In a parallel passage, Mark 10:21 states: “Looking at him, Jesus felt a love for him and said to him, ‘One thing you lack: go and sell all you possess and give to the poor, and you will have treasure in heaven; and come, follow Me.’” Jesus was pointing out that a man’s heart can controlled by his riches. Jesus also said, “For where your treasure is, there your heart will be also.” (Matthew 6:21)
John Calvin comments: “But these men although they were afraid and wanting to know who can be saved, do not swerve from Him but desire to conquer their despair. … Thus He helped men’s weakness wisely, not attributing anything to them, but rousing their minds to the hope of God’s grace.” (Calvin’s New Testament Commentaries, A Harmony of the Gospels: Matthew, Mark and Luke, Vol. II, p.260, emphasis mine)

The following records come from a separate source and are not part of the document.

Simulation summary

diamond cubic silicon, indium on a lattice site paired with carbon in an interstitial position, charge 0, spin 1/2, about Cs symmetry, nucleus: Si with 1 C at 1.80 Å, 3 Si at 2.33 to 2.48 Å and 1 In at 3.02 Å, 1.8 Å from the atom with the most spin by DD-PBE0 on HSE06 geometries (remark: sensitive to the k-mesh) → net spin on the atom (in its Voronoi cell) 0.011 electrons
m-hafnia, hafnium interstitial, charge +3, spin 1/2, about C1 symmetry, nucleus: Hf with 7 O at 2.02 to 2.38 Å and 1 Hf at 2.56 Å, part of the defect and with the most spin by DD-PBE0 on HSE06 geometries → net spin on the atom (in its Voronoi cell) 0.356 electrons
Si2N2O (Cmc21), Zn on Si's site, charge -1, spin 1/2, about C1 symmetry, nucleus: Si with 1 O at 1.62 Å and 3 N at 1.71 to 1.73 Å, 1.73 Å from the atom with the most spin, the higher in isotropic coupling's size of 2 such by r2SCAN on HSE06 geometries → net spin on the atom (in its Voronoi cell) -0.005 electrons
4H-silicon carbide, fluorine-on-carbon substitution, 4H polytype, charge 0, spin 1/2, on the quasi-cubic site of C, about Cs symmetry, nucleus: Si with 4 C at 1.89 to 1.90 Å, 2.65 Å from the atom with the most spin, mean of 2 alike by PBEsol on HSE06 geometries → net spin on the atom (in its Voronoi cell) 0.059 electrons
β-silicon nitride (P63/m), carbon-on-silicon substitution paired with a vacant nitrogen site, charge 0, spin 1/2, on the N site with 3 Si at a mean 1.73 Å, about Cs symmetry, nucleus: Si with 4 N at 1.72 to 1.78 Å, 2.83 Å from the atom with the most spin, mean of 2 alike by r2SCAN on HSE06 geometries → net spin on the atom (in its Voronoi cell) 0.012 electrons
alpha-quartz SiO2 (P3221), interstitial O, charge +1, spin 1/2, about C1 symmetry, nucleus: Si with 4 O at 1.58 to 1.77 Å, 2.65 Å from the atom with the most spin by DFT-HSE06 → net spin on the atom (in its Voronoi cell) -0.003 electrons, net s spin on the atom (in its PAW sphere) -0.002 electrons, net p spin on the atom (in its PAW sphere) -0.004 electrons, net d spin on the atom (in its PAW sphere) -0.001 electrons
HfZrO4 (Pc), Ti on Hf's site, polar orthorhombic phase, Hf and Zr in alternate (001) planes, charge +1, spin 1/2, about C1 symmetry, nucleus: Hf with 7 O at 2.02 to 2.52 Å, 4.66 Å from the atom with the most spin by DFT-HSE06 (remark: a lower, rearranged state exists) → net spin on the atom (in its Voronoi cell) 0.001 electrons, net d spin on the atom (in its PAW sphere) -0.001 electrons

First-principles data

S substituting for Al at the coincidence interface of NiAl(110) with bcc Ta(110), 0.70 nm² of interface per solute atom, supercell with 2:3 surface cells, rotation angle 0°, in-plane strains in Ta of 0.1% and 0.1%
functional: r2SCAN
remark: this method missed its lab check; an idealized interface, with no sites tried inside the Ta; the conductor would break within itself first
Rice-Wang change in the work of separation per solute atom (negative if embrittling) (solute on the Ta fracture surface): -2.15 eV
change in the work of separation per area (solute on the Ta fracture surface): -0.50 J/m²

gaseous Rh(iPr-amd)(CO), name: carbonyl(N,N'-diisopropylacetamidinato)rhodium
functional: binary-encounter-Bethe (BEB) theory on Hartree-Fock orbitals with an ωB97M-V threshold
remark: not checked against measurements; Hartree-Fock's electronic state may differ from DFT's
total electron-impact ionization cross section at 50 eV: 30.0 Å²
total electron-impact ionization cross section at 70 eV: 32.3 Å²
total electron-impact ionization cross section at 100 eV: 32.0 Å²
total electron-impact ionization cross section at 200 eV: 26.0 Å²
total electron-impact ionization cross section at 500 eV: 15.5 Å²
total electron-impact ionization cross section at 1000 eV: 9.49 Å²

germanium (Ge), substitutional Ti, overall spin moment 1 μB when the defect charge is -1, 2 μB when it is -2, metastable arrangement when it is -1
functional: DD-r2SCAN
remark: it has rearranged away from the named sites; a lower state was found; one charge would lose its carrier to a band; this level is far from its measurements; from an extrapolated curve; such barriers missed their lab check, and real ones can be far lower
classical capture barrier from the configuration-coordinate curves (electron capture at charge -1): 0.12 eV

reaction Ta(Cp)* + H* → Ta* + CpH* on Al-terminated Al3Ta(110)
functional: optB88-vdW//rev-vdW-DF2
remark: this method puts whole depositions too far uphill
reaction energy (each species adsorbed separately): 2.14 eV

Hdmap adsorbed on Cu(111), Hdmap: 1-dimethylamino-2-propanol
functional: RPBE//rev-vdW-DF2
remark: the same calculation in rev-vdW-DF2 missed its lab check
adsorption energy (negative if bound): 0.55 eV
formation energy (against CH4(g), H2O(g), NH3(g) and H2(g)): 6.19 eV

gas-phase dissociative electron attachment e⁻ + SnMe3(NHtBu) → SnMe2(NHtBu) + CH3⁻
functional: r2SCAN-D4//ωB97X-D3(BJ)
remark: not checked against measurements
thermochemical threshold energy at 0 K: 2.64 eV

bare W(110), reaction Hf(NMe2)4 → Hf(NMe2)3* + NMe2* (Hf(NMe2)4 = tetrakis(dimethylamido)hafnium) at a full inhibitor layer of isopropanol (bound by iPrOH → C3H7O* + ½ H2; 4.0 per nm²), 1.48 nm² cell, gas at 10 Pa
functional: transition-state theory on optB88-vdW//r2SCAN+rVV10
remark: not checked against measurements; from a constrained structure, not a true saddle; the product can fall back, so it assumes a further step that takes 1 s; with estimated vibrations
log10 of the net rate per site in s⁻¹, ignoring competing reactions (150 °C): -35.9
log10 of the net rate per site in s⁻¹, ignoring competing reactions (250 °C): -32.8
log10 of the net rate per site in s⁻¹, ignoring competing reactions (350 °C): -30.7

gaseous GeCl2(NH2)2, name: diaminodichlorogermane
functional: binary-encounter-Bethe (BEB) theory on Hartree-Fock orbitals with an ωB97M-V threshold
remark: not checked against measurements
total electron-impact ionization cross section at 100 eV: 13.5 Å²
total electron-impact ionization cross section at 200 eV: 10.6 Å²
total electron-impact ionization cross section at 500 eV: 6.18 Å²
total electron-impact ionization cross section at 1000 eV: 3.72 Å²

amorphous In-Ga-Zn oxide (In:Ga:Zn = 1:3:6), O atom (bonded to 1 In and 3 Zn; 2.80 Å from the defect) at interstitial H (charge -1; as a hydroxyl; nearest metals Zn at 2.5 Å, Zn at 2.5 Å, Zn at 2.6 Å, Zn at 2.8 Å and Zn at 3.0 Å)
functional: LAK on r2SCAN geometries
remark: such values missed their lab check; a learned potential made the glass; it may ionize in a larger cell; metals trap two of the electrons, and in HSE06 such forms are almost never as stable as charge +1; the sign means little, as η is near 1
quadrupole coupling C_Q of ¹⁷O: -1.78 MHz

amorphous Ga-Zn mixed oxide with a molar Ga-to-Zn ratio of 1:2, O atom (bonded to 1 Ga and 3 Zn at 1.93 to 2.15 Å), quenched structure 2, no defects
functional: r2SCAN with semicore states
remark: such values missed their lab check; a learned potential made the glass
quadrupole coupling C_Q of ¹⁷O: 1.48 MHz

amorphous SiO2 surface with an OH density of 4.1 nm⁻², inhibitor layer of methoxytrimethylsilane (bound by SiMe3(OMe) + H* → SiC3H9* + CH4O), 1.45 nm² of surface per supercell
functional: optB88-vdW//r2SCAN+rVV10
remark: r2SCAN+rVV10 missed its lab check on layers' densities and losses; one patch of a glass that a learned potential made; the slab has a lower form; this layer may not form
reaction energy per added molecule (from 0 to 0.7 per nm²): -0.57 eV
reaction energy per added molecule (from 0.7 to 1.4 per nm²): -0.59 eV
reaction energy per added molecule (from 1.4 to 2.1 per nm²): -0.39 eV
reaction energy per added molecule (from 2.1 to 2.8 per nm²): -0.25 eV
reaction energy per added molecule (from 2.8 to 3.4 per nm²): 0.13 eV

gaseous WBr5⁻, anion of: tungsten pentabromide
functional: ωB97M-V//ωB97X-D3(BJ)
ground-state spin multiplicity: 3

reaction Sc(acac)2* → Sc(CH3C(O)CHC(CH2)O)(acac)* + H* on Al/Sc-terminated Al3Sc(111), acac: acetylacetonate
functional: harmonic transition-state theory on r2SCAN+rVV10//rev-vdW-DF2
remark: the same calculation in rev-vdW-DF2 missed its lab check on barriers
log10 of the forward rate constant in s⁻¹ (200 °C): 7.4
log10 of the forward rate constant in s⁻¹ (300 °C): 8.4
log10 of the forward rate constant in s⁻¹ (400 °C): 9.2
log10 of the backward rate constant in s⁻¹ (300 °C, per site at unit coverages): 5.7

the reaction NH3* + Cl* → NH2* + HCl* on Ru/Si-terminated CsCl-type RuSi(110)
functional: harmonic transition-state theory on optB88-vdW//rev-vdW-DF2
remark: the same calculation in rev-vdW-DF2 missed its lab check on barriers
log10 of the forward rate constant in s⁻¹ (200 °C, per site at unit coverages): -0.7
log10 of the forward rate constant in s⁻¹ (300 °C, per site at unit coverages): 1.5
log10 of the forward rate constant in s⁻¹ (400 °C, per site at unit coverages): 3.0
log10 of the backward rate constant in s⁻¹ (300 °C, per site at unit coverages): 10.8

V_O defect in amorphous In-Ga-Zn oxide, In/Ga/Zn = 5/1/6, structure 1, 162 atoms per cell
functional: r2SCAN + transition-state theory
remark: a learned potential made the glass; not checked against measurements; the highest saddle's energy is only estimated
activation energy of the defect's diffusivity (charge +2, 100 to 400 °C): 0.95 eV
log10 of the diffusivity's Arrhenius prefactor in cm²/s (charge +2, 100 to 400 °C): -3.3

gaseous Re(OH)4, name: tetrahydroxorhenium
functional: r2SCAN-D4//ωB97X-D3(BJ)
electronic energy of the quartet relative to the doublet: 0.24 eV

cyclo[CH2CH2CH2CH2CH2]* + * → cyclo[CH2CH2CH2CH2CH]* + H* over Ru(10-11)
functional: optB88-vdW//rev-vdW-DF2
remark: not checked against measurements
reaction energy (each species adsorbed separately): -0.23 eV

second intermediate in the aqueous cleavage of the Si-N bond of Si(SiH3)(NH2)2-NHSiH3 (a cluster model of silicon-rich nitride) by H3PO4, 3 further explicit waters, etchant at 1 mol/L, associative path; at this point: adduct
functional: B3LYP-D4/C-PCM
Si-N distance (bond to the leaving group): 1.734 Å
Si-O distance (new bond): 1.827 Å
angle between the new bond and the bond to the leaving group: 90 degrees

amorphous InGaZnO4 of low density (4.75 g/cm³), Zn atom (bonded to 5 O; 3.70 Å from the defect) at an O vacancy (charge +2; the missing O was bonded to 1 In and 2 Ga; nearest metals In at 2.0 Å, Ga at 2.7 Å, Ga at 3.0 Å, Ga at 3.2 Å and Ga at 3.7 Å)
functional: r2SCAN
remark: such values missed their lab check; a learned potential made the glass; includes a lasting rearrangement of the glass
quadrupole coupling C_Q of ⁶⁷Zn: 36.5 MHz
field-gradient asymmetry η: 0.26

isolated Sc⁰–Pt⁰ atom pair, spin-polarized (unrestricted), lowest state found
functional: scalar-relativistic r2SCAN
expectation value of S² (1.3 Å apart): 0.76
expectation value of S² (1.4 Å apart): 0.75
expectation value of S² (1.5 Å apart): 0.75
expectation value of S² (1.6 Å apart): 0.75
expectation value of S² (1.8 Å apart): 0.75
expectation value of S² (2 Å apart): 0.76

gallium nitride (GaN), substitutional Mn impurity at the Ga site, charge 0, spin 2, about C3v symmetry, nucleus: Ga with 4 N at 1.93 to 1.96 Å, 3.19 Å from the atom with the most spin, mean of 6 alike
functional: HSE06
net spin on the atom (in its Voronoi cell): 0.010 electrons
net s spin on the atom (in its PAW sphere): 0.003 electrons
net p spin on the atom (in its PAW sphere): 0.004 electrons
net d spin on the atom (in its PAW sphere): 0.003 electrons

the reaction HI* → H* + I* on Al/Co-terminated CoAl(110)
functional: RPBE//rev-vdW-DF2
remark: the saddle is mainly another motion than the bond's breaking
activation barrier from the adsorbed reactant: 0.06 eV
energy of the transition state relative to the gas-phase reactant: -0.07 eV

chlorinated monoclinic HfO2(-111), with 2.3 terminal Cl and 6.9 bridging Cl per nm², one impact of a neutral 25 eV Ar atom, incident along the normal, aimed at a point 0.1 Å from the highest atom, which is Cl, on a line that passes 0.07 Å from Cl 2.1 Å above the top and 0.70 Å from Hf 0.2 Å below the top, slab at 0 K, depths below the host's highest atom, negative above it
functional: r2SCAN molecular dynamics
remark: one trajectory, not a mean
kinetic energy of the slab (at 78.6 fs): 10.60 eV
kinetic energy of the slab (at 115.4 fs): 9.81 eV
kinetic energy of the slab (at 154.4 fs): 9.66 eV
kinetic energy of the slab (at 193.4 fs): 7.85 eV
kinetic energy of the slab (at 235.4 fs): 9.24 eV
kinetic energy of the slab (at 319.4 fs): 8.05 eV

gas-phase dissociative ionization e⁻ + RuCpH → RuH⁺ + Cp + 2 e⁻
functional: CCSD(T)//ωB97X-D3(BJ)
remark: not checked against measurements; a large triples correction; a ground state's spin is unsure
thermochemical threshold energy at 0 K: 12.23 eV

Did Calvin deem it “wise” that the Lord did not answer their question of “who can be saved” with an explanation on Irresistible Grace and Election? Again, if the Lord’s disciples had been taught Calvinism, then why did they ask that question? Clearly, the disciples envisioned one common class of the “lost” (Luke 19:10), rather than two classes of the eternally elect sheep vs. eternally non-elect goats.
The Calvinist’s interpretation for it being more difficult for a rich man to be saved must be that God predestines an individual’s wealth/poverty status so that He can use it as a basis for election.

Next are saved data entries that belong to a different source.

Simulation summary

| Formula | Symmetry | Method | ΔHf [eV/atom] |
|---|---|---|---|
| Sn3CdAg7GdTe4Se8 | P1 | r²SCAN+rVV10 | -0.38 |
| In4SbTe3 | I4/mmm | r²SCAN+rVV10 | -0.34 |
| Rh2ScSb | I4/mmm | r²SCAN | -0.86 |
| AgPS3 | C2/m | r²SCAN+rVV10 | -0.24 |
Zn₂Sn₂As₃P (space group C2, no. 5), electron transport by r2SCAN+SOC (remark: The undoped crystal's own electrons and holes change the coefficient by 10 μV/K or more up to 10¹⁸ per cm³ at 900 K, and the second set's often at heavier doping and lower temperature too. Those values hang on the gap, and on giving electrons and holes the same relaxation time. r2SCAN usually makes a gap too narrow. HSE06 gives these bands a gap of 0.95 eV) -> Seebeck coefficient at 600 K and a carrier concentration of 1e+18 cm⁻³ -221 μV K⁻¹, Seebeck coefficient at 600 K and a carrier concentration of 1e+19 cm⁻³ -105 μV K⁻¹, Seebeck coefficient at 600 K and a carrier concentration of 1e+20 cm⁻³ -127 μV K⁻¹
K₃VO(CO₃)(O₂)₂ (space group Cm, no. 8), electron transport by r2SCAN+SOC (remark: The electrons are so heavy that they may hop rather than move in bands, which the calculation assumes) -> Seebeck coefficient at 600 K and a carrier concentration of 1e+18 cm⁻³ -780 μV K⁻¹, Seebeck coefficient at 600 K and a carrier concentration of 1e+19 cm⁻³ -582 μV K⁻¹, Seebeck coefficient at 600 K and a carrier concentration of 1e+20 cm⁻³ -382 μV K⁻¹, Seebeck coefficient at 600 K and a carrier concentration of 1e+21 cm⁻³ -178 μV K⁻¹
LaTiAsO₂ (space group Cmcm, no. 63), holes by r2SCAN+SOC (remark: The undoped crystal's own electrons and holes change the coefficient by 10 μV/K or more up to 10¹⁹ per cm³ at 300 K, up to 10²⁰ at 600 K and up to 10²⁰ at 900 K, and the second set's often at heavier doping and lower temperature too. Those values, of which some even have their sign reversed, hang on the overlap, and on giving electrons and holes the same relaxation time. r2SCAN can close a real gap. HSE06 gives these bands a gap of 0.04 eV) -> Seebeck coefficient at 600 K and a carrier concentration of 1e+18 cm⁻³ -23 μV K⁻¹, Seebeck coefficient at 600 K and a carrier concentration of 1e+19 cm⁻³ -5 μV K⁻¹, Seebeck coefficient at 600 K and a carrier concentration of 1e+20 cm⁻³ 67 μV K⁻¹
Zn2SnO4 (space group Cmmm), holes by r2SCAN+SOC (remark: The undoped crystal's own electrons and holes change the coefficient by 10 μV/K or more up to 10¹⁸ per cm³ at 900 K, and the second set's often at heavier doping and lower temperature too. Those values hang on the gap, and on giving electrons and holes the same relaxation time. r2SCAN usually makes a gap too narrow. HSE06 gives these bands a gap of 2.49 eV) -> Seebeck coefficient at 600 K and a carrier concentration of 1e+18 cm⁻³ 808 μV K⁻¹, Seebeck coefficient at 600 K and a carrier concentration of 1e+19 cm⁻³ 609 μV K⁻¹, Seebeck coefficient at 600 K and a carrier concentration of 1e+20 cm⁻³ 411 μV K⁻¹, Seebeck coefficient at 600 K and a carrier concentration of 1e+21 cm⁻³ 213 μV K⁻¹
ErAgSi (space group P-62m), electrons by r2SCAN+SOC (remark: The undoped crystal's own electrons and holes change the coefficient by 10 μV/K or more up to 10²⁰ per cm³ at 300 K, up to 10²¹ at 600 K and up to 10²¹ at 900 K, and the second set's often at heavier doping and lower temperature too. Those values hang on the overlap, and on giving electrons and holes the same relaxation time. r2SCAN can close a real gap. In the DFT code and without spin-orbit coupling, HSE06 gives these bands no gap) -> Seebeck coefficient at 600 K and a carrier concentration of 1e+18 cm⁻³ -15 μV K⁻¹, Seebeck coefficient at 600 K and a carrier concentration of 1e+19 cm⁻³ -15 μV K⁻¹, Seebeck coefficient at 600 K and a carrier concentration of 1e+20 cm⁻³ -19 μV K⁻¹, Seebeck coefficient at 600 K and a carrier concentration of 1e+21 cm⁻³ -28 μV K⁻¹
Ag₂GaBSe₄ (space group I-4, no. 82), electron transport by HSE06+SOC -> Seebeck coefficient at 600 K and a carrier concentration of 1e+18 cm⁻³ -336 μV K⁻¹, Seebeck coefficient at 600 K and a carrier concentration of 1e+19 cm⁻³ -155 μV K⁻¹, Seebeck coefficient at 600 K and a carrier concentration of 1e+20 cm⁻³ -48 μV K⁻¹
BiGaRh₂S₆ (space group P2₁/m, no. 11), electron transport by r2SCAN+SOC (remark: The undoped crystal's own electrons and holes change the coefficient by 10 μV/K or more up to 10¹⁸ per cm³ at 600 K and up to 10¹⁹ at 900 K, and the second set's often at heavier doping and lower temperature too. Those values hang on the gap, and on giving electrons and holes the same relaxation time. r2SCAN usually makes a gap too narrow. HSE06 gives these bands a gap of 1.55 eV) -> Seebeck coefficient at 600 K and a carrier concentration of 1e+18 cm⁻³ -663 μV K⁻¹, Seebeck coefficient at 600 K and a carrier concentration of 1e+19 cm⁻³ -477 μV K⁻¹, Seebeck coefficient at 600 K and a carrier concentration of 1e+20 cm⁻³ -280 μV K⁻¹, Seebeck coefficient at 600 K and a carrier concentration of 1e+21 cm⁻³ -101 μV K⁻¹
Mg₂CdTe₃ (space group Cc, no. 9), electron transport by r2SCAN+SOC -> Seebeck coefficient at 600 K and a carrier concentration of 1e+18 cm⁻³ -366 μV K⁻¹, Seebeck coefficient at 600 K and a carrier concentration of 1e+19 cm⁻³ -181 μV K⁻¹, Seebeck coefficient at 600 K and a carrier concentration of 1e+20 cm⁻³ -59 μV K⁻¹
C₄H₁₄CaN₂O₇ (space group P-1, no. 2), electron transport by HSE06+SOC -> Seebeck coefficient at 600 K and a carrier concentration of 1e+18 cm⁻³ -710 μV K⁻¹, Seebeck coefficient at 600 K and a carrier concentration of 1e+19 cm⁻³ -512 μV K⁻¹, Seebeck coefficient at 600 K and a carrier concentration of 1e+20 cm⁻³ -312 μV K⁻¹, Seebeck coefficient at 600 K and a carrier concentration of 1e+21 cm⁻³ -106 μV K⁻¹
MgAuO₂ (space group Cmmm, no. 65), electron transport by HSE06+SOC -> Seebeck coefficient at 600 K and a carrier concentration of 1e+18 cm⁻³ 167 μV K⁻¹, Seebeck coefficient at 600 K and a carrier concentration of 1e+19 cm⁻³ -114 μV K⁻¹, Seebeck coefficient at 600 K and a carrier concentration of 1e+20 cm⁻³ -374 μV K⁻¹, Seebeck coefficient at 600 K and a carrier concentration of 1e+21 cm⁻³ -189 μV K⁻¹
YAuPb (space group F-43m), electrons by r2SCAN+SOC (remark: The undoped crystal's own electrons and holes change the coefficient by 10 μV/K or more up to 10²⁰ per cm³ at 300 K, up to 10²⁰ at 600 K and up to 10²⁰ at 900 K, and the second set's often at heavier doping and lower temperature too. Those values hang on the overlap, and on giving electrons and holes the same relaxation time. r2SCAN can close a real gap. HSE06 gives these bands no gap) -> Seebeck coefficient at 600 K and a carrier concentration of 1e+18 cm⁻³ -39 μV K⁻¹, Seebeck coefficient at 600 K and a carrier concentration of 1e+19 cm⁻³ -43 μV K⁻¹, Seebeck coefficient at 600 K and a carrier concentration of 1e+20 cm⁻³ -79 μV K⁻¹, Seebeck coefficient at 600 K and a carrier concentration of 1e+21 cm⁻³ -81 μV K⁻¹
Th₂B₂C₃ (space group Pnnm, no. 58), electron transport by HSE06+SOC -> Seebeck coefficient at 600 K and a carrier concentration of 1e+18 cm⁻³ -21 μV K⁻¹, Seebeck coefficient at 600 K and a carrier concentration of 1e+19 cm⁻³ -21 μV K⁻¹, Seebeck coefficient at 600 K and a carrier concentration of 1e+20 cm⁻³ -21 μV K⁻¹, Seebeck coefficient at 600 K and a carrier concentration of 1e+21 cm⁻³ -21 μV K⁻¹
SrBiGaO₅ (space group C2/c, no. 15), holes by r2SCAN+SOC -> Seebeck coefficient at 600 K and a carrier concentration of 1e+18 cm⁻³ 781 μV K⁻¹, Seebeck coefficient at 600 K and a carrier concentration of 1e+19 cm⁻³ 582 μV K⁻¹, Seebeck coefficient at 600 K and a carrier concentration of 1e+20 cm⁻³ 384 μV K⁻¹, Seebeck coefficient at 600 K and a carrier concentration of 1e+21 cm⁻³ 184 μV K⁻¹
NaTbO₂ (space group I4₁/amd, no. 141), electron transport by r2SCAN+SOC -> Seebeck coefficient at 600 K and a carrier concentration of 1e+18 cm⁻³ -532 μV K⁻¹, Seebeck coefficient at 600 K and a carrier concentration of 1e+19 cm⁻³ -339 μV K⁻¹, Seebeck coefficient at 600 K and a carrier concentration of 1e+20 cm⁻³ -171 μV K⁻¹, Seebeck coefficient at 600 K and a carrier concentration of 1e+21 cm⁻³ -55 μV K⁻¹
La₂Te₄O₁₁ (space group C2/c, no. 15), holes by HSE06+SOC -> Seebeck coefficient at 600 K and a carrier concentration of 1e+18 cm⁻³ 669 μV K⁻¹, Seebeck coefficient at 600 K and a carrier concentration of 1e+19 cm⁻³ 471 μV K⁻¹, Seebeck coefficient at 600 K and a carrier concentration of 1e+20 cm⁻³ 276 μV K⁻¹, Seebeck coefficient at 600 K and a carrier concentration of 1e+21 cm⁻³ 108 μV K⁻¹
CaFe2O4-type SrIn₂O₄, holes by r2SCAN+SOC -> Seebeck coefficient at 600 K and a carrier concentration of 1e+18 cm⁻³ 849 μV K⁻¹, Seebeck coefficient at 600 K and a carrier concentration of 1e+19 cm⁻³ 651 μV K⁻¹, Seebeck coefficient at 600 K and a carrier concentration of 1e+20 cm⁻³ 453 μV K⁻¹, Seebeck coefficient at 600 K and a carrier concentration of 1e+21 cm⁻³ 254 μV K⁻¹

Steven Hitchcock comments: “Jesus here says that it is hard for a rich man to become saved. If the doctrine of Total Depravity, as the Calvinist maintains it, is correct then Jesus’ words are meaningless. For whether you are rich or poor is of no significance for all are equally incapable. On the contrary, our particular relationship with sin does make a huge difference. For the Rich Young Ruler, Jesus expressly states, it was specifically his love of wealth that prevented him from entering the kingdom of heaven. And so Jesus can make the general statement that for a rich man it is hard to enter the kingdom of heaven, as opposed to those less materially fortunate.” (Recanting Calvinism, p. 212, emphasis mine)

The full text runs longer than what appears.